I want to compute the hidden state to hidden state Jacobian of a RNN with a single layer, evaluated at a number of points (i.e. over a batch), and I want to confirm that I’m doing this correctly.
The hidden state has shape (batch size, num layers=1, hidden state size)
. I first compute the unit basis vectors as
num_basis_vectors = num_layers * hidden_size
unit_basis_vectors = torch.eye(n=num_basis_vectors).reshape(
num_basis_vectors, num_layers, hidden_size)
I then loop over the unit basis vectors (as above):
jacobian_components = []
for unit_vector in unit_basis_vectors:
jacobian_component = torch.autograd.grad(
outputs=rnn_output_hidden_states, # shape (batch size, num layers=1, rnn hidden state size)
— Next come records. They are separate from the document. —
First-principles data

We ran DFT-PBEsol on cubic gadolinium dodecaboride in Fm-3m and found that its magnetic moment per atom is 0.5 Bohr magnetons per atom.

First-principles data

r²SCAN+rVV10 run on freestanding (100)-oriented film of rocksalt MgO (Fm-3m, 7 cation layers thick), 3×3 cell, bare, doped with 1 Ca for Mg per 79 Å² cell, dopants in the middle layers (remark: not checked against measurements) finished: solution energy (taking up rock-salt CaO and giving off rock-salt MgO) = 1.121 eV per Ca, absolute difference in vacuum-level step between the doped and undoped films = 0.00 eV
r²SCAN+rVV10 run on freestanding (-111)-oriented monoclinic HfO2 (P21/c) thin film with a thickness of 6 cation layers, bare slab, 1 Ca_Hf + 1 V_O per 44 Å² cell, Ca in the middle layers (remark: not checked against measurements) finished: solution energy (taking up rock-salt CaO and giving off monoclinic HfO2) = 1.730 eV per Ca, absolute difference in vacuum-level step between the doped and undoped films = 0.15 eV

Simulation summary

Q: What does r²SCAN+D3(BJ) give for LiPSe2 [Cc, no. 9]?
A: The elastic Debye temperature θD is 255.9 K.

Task: estimate the GGA-PBE result for NbCo2Al [P4/mmm].
Answer: elastic Debye temperature θD 489.8 K

Q: What does GGA-PBE give for CdZn2Se3 [P3m1]?
A: The elastic Debye temperature θD is 229.4 K.

Q: What does GGA-PBEsol give for NbC [P-6m2]?
A: The elastic Debye temperature θD is 551.6 K.
When NbC (Fm-3m) is measured, the Debye temperature is 790 K (calorimetric, T³ term of the low-temperature heat capacity).

Q: What does GGA-PBE give for c-Si?
A: The elastic Debye temperature θD is 627.1 K.
In the lab, it shows a Debye temperature of 645 K (single crystal, 280 K).

Q: What does r²SCAN give for the thorium tungsten boride ThWB4 [Cmmm, no. 65]?
A: The elastic Debye temperature θD is 619.1 K.

Q: What does EAM (force field) give for Ag2CuAl [C2/c]?
A: The elastic Debye temperature θD is 293.4 K.

Q: What does PBE+D3(BJ) give for wurtzite AlAs [P63mc]?
A: The elastic Debye temperature θD is 382.5 K.
As measured, AlAs (sphalerite, F-43m) has a Debye temperature of 417 K.

Q: What does GGA-PBE give for Ge9C [R3m, no. 160]?
A: The elastic Debye temperature θD is 355.7 K.

Q: What does r²SCAN give for the manganese copper antimonide MnCuSb [F-43m, no. 216] (on the lattice of MnPtSb)?
A: The elastic Debye temperature θD is 269.6 K.

Task: estimate the MACE-MPA-0 (machine-learned potential) result for In2GaP3 [Cm].
Answer: elastic Debye temperature θD 310.8 K

Q: What does PET-OMat-S (machine-learned potential) give for CSi7 [Amm2, no. 38]?
A: The elastic Debye temperature θD is 646.5 K.

Task: estimate the GGA-PBE result for ZrSiN2O [P2_1, no. 4].
Answer: elastic Debye temperature θD 448.9 K and hole effective mass (harmonic mean over directions) 2.904 m0

Task: estimate the GGA-PBEsol result for SiGe [P-6m2, no. 187].
Answer: elastic Debye temperature θD 449.5 K

Q: What does GGA-PBE give for the lead mercury telluride PbHgTe2 [R-3m, no. 166]?
A: The elastic Debye temperature θD is 122.8 K.

Task: estimate the GGA-PBEsol result for the niobium germanide NbGe2 [I4/mmm, no. 139].
Answer: elastic Debye temperature θD 506.7 K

inputs=rnn_input_hidden_states, # shape (batch size, num layers=1, rnn hidden state size)
grad_outputs=torch.stack([unit_vector] * batch_size), # repeat batch_size times
retain_graph=True)[0]
jacobian_component = torch.mean(jacobian_component, dim=(1,))
jacobian_components.append(jacobian_component)
jacobian = torch.stack(jacobian_components, dim=1)
Is this correct? How would I go about testing the correctness?